Challenge 4: Make Human Readable Subject Codes

Nobody knows what AB_XYZ really means. Tell the world. It means Owls per capita.

Create a tibble using the tribble() function that has one column with the same name as your subject code (in this case Subject.Code), and another column with the human readable versions you’d like to use. d

indicator_names <- tribble(~Subject.Code, ~indicator,
        "AB_XYZ", "Owls per capita",
        "BC_WQT", "Squirrels per capita",
        "TY_LME", "Monkeys per capita",
        "BH_VBI", "Dinosaurs per capita")

indicator_names

Use left_join() to attach the indicator names to our dataset. Specify that you are joining by the shared column, in this case Subject.Code.

fake_data %>%
  left_join(indicator_names, by = c("Subject.Code"))
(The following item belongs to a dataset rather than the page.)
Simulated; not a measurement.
{"series": "Permittivity and gap: rutile TiO₂ with 1 Al for Ti in 8 formula units, made neutral, in the lowest arrangement found, as a (110) film at −2% biaxial strain", "what_changes": "what makes it neutral", "about": "These values are gathered from the members' own records, and the series may have further members that aren't given here. A pair of members is compared in the methods that have both. The methods disagree on it if two put it in opposite orders, each by more than any stated margin, and it's otherwise too close to tell if one is within that margin. Signs are counted likewise. A percentage is null where the mean size is within the margin. Agreement between methods doesn't show that they're right.", "quantities": [{"quantity": "1000 over the static permittivity normal to the film", "methods_and_checks": ["DFT in VASP at 0 K, in small ordered cells, from structures that the learned potential PET-MAD proposed. Each functional has its own relaxations. A ferroelectric cell's permittivity is that of one frozen domain. So a dopant or strain that makes it more polar can lower it here, and yet raise it at room temperature, by bringing the Curie point nearer. No such permittivity has a check against measurements. Of the checks against measurements that bear on such cells, r²SCAN+rVV10 passed 1 and missed 4, as the members' records say. It missed the check of changes with doping and alloying. A doped cell is one arrangement in one shape of cell, either of which can decide the sign of a change. Undoped rutile TiO₂ is much too soft here. Its permittivity in r²SCAN+rVV10 is about 270 along a and 440 along c, against a measured 90 and 167 at room temperature, and 115 and 251 at 4 K (Samara and Peercy). So it probably turns polar too readily with strain or dopants. In PBEsol even the stress-free crystal distorts, by its vibration at (½, ½, ¼), which the real one doesn't."], "members": [{"member": "1 F for O", "note": "By formal charges, its ions' shifts give a polarisation in µC/cm² of 12.1 in r²SCAN+rVV10, 14 in PBEsol and 11.5 in the LDA. Its own record lists a doubt.", "r²SCAN+rVV10": 11.6, "PBEsol": 12.8, "LDA": 12.4}, {"member": "1 Ta for Ti", "note": "As the cell repeats, its added Al and Ta atoms form endless rows of sites under 4.7 Å apart. By formal charges, its ions' shifts give a polarisation in µC/cm² of 4.6 in r²SCAN+rVV10, 4.7 in PBEsol and 4.9 in the LDA. Its own record lists a doubt.", "r²SCAN+rVV10": 9.8, "PBEsol": 10.8, "LDA": 10.6}, {"member": "1 interstitial H", "note": "By formal charges, its ions' shifts give a polarisation in µC/cm² of 14.1 in r²SCAN+rVV10, 15.5 in PBEsol and 11.8 in the LDA. Its own record lists a doubt.", "r²SCAN+rVV10": 16.5, "PBEsol": 16.9, "LDA": 14.4}], "agreement": {"margin": 0.4, "all methods": {"on_each_member's_sign": {"agree": 3, "disagree": 0}, "on_each_pair's_order": {"agree": 3, "disagree": 0}}, "PBEsol against r²SCAN+rVV10": {"on_each_member's_sign": {"agree": 3, "disagree": 0}, "on_each_pair's_order": {"agree": 3, "disagree": 0}, "mean_difference": 0.867, "mean_absolute_difference_as_percent_of_the_mean_size": 6.9, "mean_absolute_difference_in_changes_between_members_as_percent_of_their_mean_size": 11.9}, "LDA against r²SCAN+rVV10": {"on_each_member's_sign": {"agree": 3, "disagree": 0}, "on_each_pair's_order": {"agree": 3, "disagree": 0}, "mean_difference": -0.167, "mean_absolute_difference_as_percent_of_the_mean_size": 9.8, "mean_absolute_difference_in_changes_between_members_as_percent_of_their_mean_size": 43.3}}}, {"quantity": "1000 over the mean static permittivity", "methods_and_checks": ["DFT in VASP at 0 K, in small ordered cells, from structures that the learned potential PET-MAD proposed. Each functional has its own relaxations. A ferroelectric cell's permittivity is that of one frozen domain. So a dopant or strain that makes it more polar can lower it here, and yet raise it at room temperature, by bringing the Curie point nearer. No such permittivity has a check against measurements. Of the checks against measurements that bear on such cells, r²SCAN+rVV10 passed 1 and missed 4, as the members' records say. It missed the check of changes with doping and alloying. A doped cell is one arrangement in one shape of cell, either of which can decide the sign of a change. Undoped rutile TiO₂ is much too soft here. Its permittivity in r²SCAN+rVV10 is about 270 along a and 440 along c, against a measured 90 and 167 at room temperature, and 115 and 251 at 4 K (Samara and Peercy). So it probably turns polar too readily with strain or dopants. In PBEsol even the stress-free crystal distorts, by its vibration at (½, ½, ¼), which the real one doesn't."], "members": [{"member": "1 F for O", "note": "By formal charges, its ions' shifts give a polarisation in µC/cm² of 12.1 in r²SCAN+rVV10, 14 in PBEsol and 11.5 in the LDA. Its own record lists a doubt.", "r²SCAN+rVV10": 17.5, "PBEsol": 17.7, "LDA": 18.0}, {"member": "1 Ta for Ti", "note": "As the cell repeats, its added Al and Ta atoms form endless rows of sites under 4.7 Å apart. By formal charges, its ions' shifts give a polarisation in µC/cm² of 4.6 in r²SCAN+rVV10, 4.7 in PBEsol and 4.9 in the LDA. Its own record lists a doubt.", "r²SCAN+rVV10": 15.6, "PBEsol": 15.8, "LDA": 16.1}, {"member": "1 interstitial H", "note": "By formal charges, its ions' shifts give a polarisation in µC/cm² of 14.1 in r²SCAN+rVV10, 15.5 in PBEsol and 11.8 in the LDA. Its own record lists a doubt.", "r²SCAN+rVV10": 19.3, "PBEsol": 18.4, "LDA": 17.8}], "agreement": {"margin": 0.4, "all methods": {"on_each_member's_sign": {"agree": 3, "disagree": 0}, "on_each_pair's_order": {"agree": 2, "disagree": 0, "too_close_to_tell": 1}}, "PBEsol against r²SCAN+rVV10": {"on_each_member's_sign": {"agree": 3, "disagree": 0}, "on_each_pair's_order": {"agree": 3, "disagree": 0}, "mean_difference": -0.167, "mean_absolute_difference_as_percent_of_the_mean_size": 2.5, "mean_absolute_difference_in_changes_between_members_as_percent_of_their_mean_size": 29.7}, "LDA against r²SCAN+rVV10": {"on_each_member's_sign": {"agree": 3, "disagree": 0}, "on_each_pair's_order": {"agree": 2, "disagree": 0, "too_close_to_tell": 1}, "mean_difference": -0.167, "mean_absolute_difference_as_percent_of_the_mean_size": 4.8, "mean_absolute_difference_in_changes_between_members_as_percent_of_their_mean_size": 54.1}}}, {"quantity": "the permittivity between fields of ±1 MV/cm normal to the film", "methods_and_checks": ["DFT in VASP at 0 K, in small ordered cells, from structures that the learned potential PET-MAD proposed. Each functional has its own relaxations. Of the checks against measurements that bear on such cells, r²SCAN+rVV10 passed none and missed 1, as the members' records say. A doped cell is one arrangement in one shape of cell, either of which can decide the sign of a change."], "members": [{"member": "1 F for O", "note": "Its own record lists a doubt.", "r²SCAN+rVV10": 86.6, "PBEsol": 93.9, "LDA": 84.4}, {"member": "1 Ta for Ti", "note": "As the cell repeats, its added Al and Ta atoms form endless rows of sites under 4.7 Å apart. Its own record lists a doubt.", "r²SCAN+rVV10": 103.0, "PBEsol": 95.6, "LDA": 101.0}, {"member": "1 interstitial H", "note": "Its own record lists a doubt.", "r²SCAN+rVV10": 64.1, "PBEsol": 64.1, "LDA": 72.7}], "agreement": {"margin": 2.9, "all methods": {"on_each_member's_sign": {"agree": 3, "disagree": 0}, "on_each_pair's_order": {"agree": 2, "disagree": 0, "too_close_to_tell": 1}}, "PBEsol against r²SCAN+rVV10": {"on_each_member's_sign": {"agree": 3, "disagree": 0}, "on_each_pair's_order": {"agree": 2, "disagree": 0, "too_close_to_tell": 1}, "mean_difference": -0.0333, "mean_absolute_difference_as_percent_of_the_mean_size": 5.8, "mean_absolute_difference_in_changes_between_members_as_percent_of_their_mean_size": 37.8}, "LDA against r²SCAN+rVV10": {"on_each_member's_sign": {"agree": 3, "disagree": 0}, "on_each_pair's_order": {"agree": 3, "disagree": 0}, "mean_difference": 1.47, "mean_absolute_difference_as_percent_of_the_mean_size": 5.0, "mean_absolute_difference_in_changes_between_members_as_percent_of_their_mean_size": 27.8}}}, {"quantity": "the gap, in eV", "methods_and_checks": ["DFT in VASP at 0 K, in small ordered cells, from structures that the learned potential PET-MAD proposed. Each functional has its own relaxations, but for the hybrids and any G₀W₀, which are on the r²SCAN+rVV10 structures. Of the checks against measurements that bear on such cells, HSE06 passed 1 and missed none, as the members' records say. A doped cell is one arrangement in one shape of cell, either of which can decide the sign of a change."], "members": [{"member": "1 F for O", "note": "Its own record lists a doubt.", "r²SCAN+rVV10": 2.49, "PBEsol": 2.13, "LDA": 2.07, "HSE06": 3.71, "dielectric-dependent hybrid": 3.54}, {"member": "1 Ta for Ti", "note": "As the cell repeats, its added Al and Ta atoms form endless rows of sites under 4.7 Å apart. Its own record lists a doubt.", "r²SCAN+rVV10": 2.41, "PBEsol": 2.03, "LDA": 1.98, "HSE06": 3.62, "dielectric-dependent hybrid": 3.44}, {"member": "1 interstitial H", "note": "Its own record lists a doubt.", "r²SCAN+rVV10": 2.64, "PBEsol": 2.28, "LDA": 2.29, "HSE06": 3.86, "dielectric-dependent hybrid": 3.67}], "agreement": {"margin": 0.02, "all methods": {"on_each_member's_sign": {"agree": 3, "disagree": 0}, "on_each_pair's_order": {"agree": 3, "disagree": 0}}, "PBEsol against r²SCAN+rVV10": {"on_each_member's_sign": {"agree": 3, "disagree": 0}, "on_each_pair's_order": {"agree": 3, "disagree": 0}, "mean_difference": -0.367, "mean_absolute_difference_as_percent_of_the_mean_size": 14.6, "mean_absolute_difference_in_changes_between_members_as_percent_of_their_mean_size": 8.7}, "LDA against r²SCAN+rVV10": {"on_each_member's_sign": {"agree": 3, "disagree": 0}, "on_each_pair's_order": {"agree": 3, "disagree": 0}, "mean_difference": -0.4, "mean_absolute_difference_as_percent_of_the_mean_size": 15.9, "mean_absolute_difference_in_changes_between_members_as_percent_of_their_mean_size": 34.8}, "HSE06 against r²SCAN+rVV10": {"on_each_member's_sign": {"agree": 3, "disagree": 0}, "on_each_pair's_order": {"agree": 3, "disagree": 0}, "mean_difference": 1.22, "mean_absolute_difference_as_percent_of_the_mean_size": 48.4, "mean_absolute_difference_in_changes_between_members_as_percent_of_their_mean_size": 4.3}, "dielectric-dependent hybrid against r²SCAN+rVV10": {"on_each_member's_sign": {"agree": 3, "disagree": 0}, "on_each_pair's_order": {"agree": 3, "disagree": 0}, "mean_difference": 1.04, "mean_absolute_difference_as_percent_of_the_mean_size": 41.2, "mean_absolute_difference_in_changes_between_members_as_percent_of_their_mean_size": 8.7}}}]}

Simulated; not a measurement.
{"formula": "La2RhAl4Ge2", "space_group": "I4/mmm", "property": "surface energy and work function", "of": {"face": "(1 0 1)", "termination": "Al, with Ge at 0.37 Å beneath it as cut"}, "method": {"name": "r²SCAN on a slab", "program": "dft", "known_error": "In our r²SCAN tests on four faces of Fe and Ni, work functions were 0.25 to 1.0 eV too low, and Fe's mean surface energy matched measurement; other magnets' are untested."}, "notes": ["The slab was started in the crystal's magnetic order, and no other was tried at the face.", "The surface stress is rough: in our test on one face of a metal, it went from 0.8 to 1.9 N/m with the mesh and the thickness.", "The slab is bare and stoichiometric. A learned potential (PET-OMat) chose its cut and starting positions, from which r²SCAN relaxed it. A reconstruction may have been missed, and no other thickness was tried."], "caution": "The crystal's structure or ground state is in some doubt; see the notes after the results.", "values": {"surface_energy_J_per_m2": 1.27, "work_function_eV": 3.62, "tensile_surface_stress_averaged_over_directions_N_per_m": 1.3, "outer_atoms_move_out_from_slab_middle_A": {"Al": -0.21}}, "structure": {"cell": {"a": 4.293, "c": 20.346}, "sites": [["La", "4e", 0, 0, 0.1838], ["Rh", "2a", 0, 0, 0], ["Al", "8g", 0, 0.5, 0.065], ["Ge", "4e", 0, 0, 0.3466]], "relaxed_in": "r²SCAN", "starting_structure": "a guess, made by putting other elements into another crystal's structure, and relaxing or resizing it with learned potentials", "slab": {"atoms": 27, "thickness_A": 12.6, "surface_cell": {"a": 4.29, "b": 10.62, "gamma": 101.7}}}, "ground_state": {"method": "r²SCAN", "program": "dft", "energy_above_hull_meV_per_atom": 3, "magnetic_order": "ferromagnetic", "kind_of_order_is_decided_in_this_method": false}, "notes_on_the_results": {"notes": ["The cut breaks 9.0 La–Ge (3.10 Å), 4.5 Al–Ge (2.80 Å), 4.5 La–Al (3.23 Å), 4.5 Rh–Al (2.52 Å) and 2.2 Al–Al (2.64 Å) bonds per nm², besides 9.0 Al–Al (3.04 Å) contacts, for the two new faces together.", "The remaining notes are on the crystal's structure and ground state.", "The magnetic order is undecided, since a rougher run with opposed spins, which are slight within the atomic spheres, ended near or below parallel spins and wasn't followed up. DFT often gives a metal weak moments that the real one lacks, so this one's may not be real."]}, "run_times": {"this_property": ["The learned potential PET-OMat, first guess at the structure, which DFT may not use (9 atoms): 8 s on 4 vCPUs (AMD EPYC).", "The learned potential PET-OMat, screening and relaxations of candidate slabs, 3 runs (at most 96 atoms): from 42 s (1 face) to 2.8 min (13 faces) on 16 vCPUs (AMD EPYC), summing to 4.5 min.", "r²SCAN relaxation in a fixed cell, 3 runs (spin-polarised, cell with vacuum): from 48 s (18 atoms, 81 k-points, 7 steps) to 5.3 min (27 atoms, 36 k-points, 6 steps) on 16 vCPUs (Intel Xeon), summing to 9.8 min.", "r²SCAN single point, 6 runs (spin-polarised): from 53 s (18 atoms, 169 k-points, cell with vacuum) to 4.7 min (27 atoms, 78 k-points, cell with vacuum) on 16 vCPUs, summing to 12 min.", "Together these used 7.1 vCPU-hours.", "These runs were for 3 cuts of its faces together."]}}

Putting It All Together in a Data Cleaning Pipeline

Now we can put it all togther

processed_data <- fake_data %>%
  
  # Step 1: Standardize Country Names
  # when country equals "T¸rkiye", change it to "Turkey"
  mutate(Country = case_when(Country == "T¸rkiye" ~ "Turkey",
                             # otherwise, leave it as is
                             TRUE ~ Country)) %>%
  # standardize country names to iso3c and the countrycode country names
  mutate(iso3c = country_regex_to_iso3c(Country),
         country_name = iso3c_to_country_name(iso3c)) %>%
  
  # Step 2: Pivot the data longer
  # pivot all of the year columns into a column called "year"
  pivot_longer(cols = matches("\\d{4}"), names_to = "year") %>%
  
  # Step 3:  Coerce all numbers into numeric form from character form
  ## for the year and value columns, apply the function character_num_to_numeric
  ## that we created above.
  mutate(across(.cols = c(year, value), .fns = character_num_to_numeric)) %>%
  
  
  # Step 4: Make Human Readable Subject Codes
  # we attach our human readable indicator names we created above.
  left_join(indicator_names, by = c("Subject.Code")) %>%
  
  # Step 5: Select which variables we want to keep, and in which order
  select(country_name, iso3c, indicator, year, value)
  

processed_data

Yay! Now our data set is clean and tidy. We can write it to file as a .csv, .rds, or any other file type we prefer. In the future we’ll be able to just read in that file and work with cleaned data.